Implementing a Basic Full-Text Search Engine in Python
Full-text search is a crucial feature in many applications, allowing users to quickly find relevant information within a large body of text. This challenge asks you to implement a simplified full-text search engine in Python, focusing on indexing and searching a collection of documents. The goal is to build a system that can efficiently locate documents containing specific search terms.
Problem Description
You are tasked with creating a basic full-text search engine. The engine should consist of two primary components: an indexer and a searcher.
Indexer:
- Takes a list of documents (strings) as input.
- Creates an inverted index. An inverted index maps each unique word in the documents to a list of document IDs (indices in the original list) where that word appears.
- The index should be stored in a suitable data structure (e.g., a dictionary).
- Words should be converted to lowercase before indexing.
- Punctuation should be removed from words before indexing.
Searcher:
- Takes the inverted index and a search query (string) as input.
- Converts the search query to lowercase and removes punctuation.
- Splits the query into individual words.
- Looks up each word in the inverted index.
- Returns a set of document IDs that contain all the search query words. This is an AND search.
- If a word in the query is not found in the index, the search should return an empty set.
Expected Behavior:
The search engine should accurately identify documents containing all the specified search terms. The results should be returned as a set of document IDs, ensuring uniqueness and order independence.
Edge Cases to Consider:
- Empty documents: Handle cases where a document is an empty string.
- Empty query: Handle cases where the search query is an empty string.
- Documents with only punctuation: Handle documents that contain only punctuation.

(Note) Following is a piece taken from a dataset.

First-principles data

reaction AlH(acac)* → Al(acac)* + H* on Ru(0001), acac: acetylacetonate by r²SCAN+rVV10//rev-vdW-DF2 (remark: the same calculation in rev-vdW-DF2 missed its lab check) -> intrinsic activation energy of the surface step, from the adsorbed reactant 0.10 eV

- Case sensitivity: The search should be case-insensitive.
- Punctuation: Punctuation should be removed before indexing and searching.

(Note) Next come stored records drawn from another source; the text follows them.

Q: What does optB88-vdW give for Co2 Ni1 Si6 in P-3m1, #164 (under 8 GPa pressure)?
A: The N(E) within ~0.2 eV of E_F is 0.217 states/eV per atom.

Q: What does PBE give for As2 In5 P3 in R3m, #160?
A: The formation energy from the elements is -0.2 eV per atom.

Q: What does PET-MAD-S 1.6 (machine-learned potential) give for Cl3 F3 Sc2 in P-6m2, #187?
A: The average volume per atom is 16 Å³ per atom.

Task: estimate the GFN1-xTB (tight binding) result for Mo2 S3 Se1 in P3m1, #156 (-1.5% biaxial strain parallel to (0001)) (remark: doubtful: it relaxed to a cell whose proportions differ from the given one's by over 8%).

- Words not in the index: Handle search queries containing words not present in any of the documents.
Examples
Example 1:
Input: documents = ["The quick brown fox.", "The slow blue fox.", "The quick red rabbit."]
Input: query = "quick fox"
Output: {0, 1}
Explanation: Document 0 and Document 1 both contain the words "quick" and "fox". Document 2 contains "quick" but not "fox".
Example 2:
Input: documents = ["This is a test.", "This is another test.", "And yet another."]
Input: query = "is test"
Output: {0, 1}
Explanation: Documents 0 and 1 both contain "is" and "test".
Example 3: (Edge Case)
Input: documents = ["The quick brown fox.", "The slow blue fox.", "The quick red rabbit."]
Input: query = "purple elephant"
Output: set()
Explanation: Neither "purple" nor "elephant" appear in any of the documents.
Example 4: (Edge Case - Empty Document)
Input: documents = ["The quick brown fox.", "", "The quick red rabbit."]
Input: query = "quick"
Output: {0, 2}
Explanation: The empty string document is ignored.
Constraints
- The number of documents will be between 1 and 1000.
- Each document will be a string with a maximum length of 1000 characters.
- The search query will be a string with a maximum length of 100 characters.
- The words in the documents and the query will consist of alphanumeric characters and spaces.
- Performance: The indexing process should complete within 1 second for the given constraints. The search process should complete within 0.5 seconds.
Notes
- Consider using Python's built-in string methods for case conversion and punctuation removal.
- The inverted index is the core data structure for efficient searching. Choose a data structure that allows for fast lookups.
- Focus on clarity and readability in your code.
- This is a simplified full-text search engine. More advanced features like stemming, stop word removal, and ranking are not required for this challenge.
- The order of the document IDs in the output set is not important.